I can't get the memoization to give me the correct answer so I'd be glad for some guidance here.

Thanks for anyone willing to help!

Answer 1

Just for reference, here's a solution using dynamic programming:

def positive_negative_sums(seq):
    P, N = 0, 0
    for e in seq:
        if e >= 0:
            P += e
        else:
            N += e
    return P, N

def subset_sum(seq, s=0):
    P, N = positive_negative_sums(seq)
    if not seq or s < N or s > P:
        return False
    n, m = len(seq), P - N + 1
    table = [[False] * m for x in xrange(n)]
    table[0][seq[0]] = True
    for i in xrange(1, n):
        for j in xrange(N, P+1):
            table[i][j] = seq[i] == j or table[i-1][j] or table[i-1][j-seq[i]]
    return table[n-1][s]

Answer 2

I have this modified code:

def subset_sum(seq, target):
    left, right = seq[0], seq[1:]
    return target in (0, left) or \
        (bool(right) and (subset_sum(right, target - left) or subset_sum(right, target)))

def subset_sum_mem(seq, target, mem=None):
    mem = mem or {}
    key = (len(seq), target)
    if key not in mem:
        left, right = seq[0], seq[1:]
        mem[key] = target in (0, left) or \
            (bool(right) and (subset_sum_mem(right, target - left, mem) or subset_sum_mem(right, target, mem)))
    return mem[key]

Can you provide some test cases this does not work for?

Answer 3

This is how I'd write the subset_sum :

def subset_sum(seq, target):
    if target == 0:
        return True

    for i in range(len(seq)):
        if subset_sum(seq[:i] + seq[i+1:], target - seq[i]):
            return True
    return False

It worked on a couple of examples:

>>> subset_sum([-1,1,5,4], 0))
True
>>> subset_sum([-1,1,5,4], 10)
True
>>> subset_sum([-1,1,5,4], 4)
True
>>> subset_sum([-1,1,5,4], -3)
False
>>> subset_sum([-1,1,5,4], -4)
False

To be honest I wouldn't know how to memoize it.

Old Edit: I removed the solution with any() because after some tests I found out that to be slower!
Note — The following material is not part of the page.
formula	space group	system	method	cell volume per atom [Å3/atom]
ordered CdS0.6Te0.4	I-4m2	-1.5% uniaxial strain along [001]	HSE06	29.0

With GGA-PBE, we obtain for TiNbO2 in R-3m a bulk modulus of 224 GPa.

Calculations on Cs2GaAlS4 in C2 with GGA-PBE yield a volume of 33 Å³ per atom.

Update: Just out of curiosity you could also use itertools.combinations :

from itertools import combinations

def com_subset_sum(seq, target):
    if target == 0 or target in seq:
        return True

    for r in range(2, len(seq)):
        for subset in combinations(seq, r):
            if sum(subset) == target:
                return True
    return False

This can do better that the dynamic programming approach in some cases but in others it will hang (it's anyway better then the recursive approach).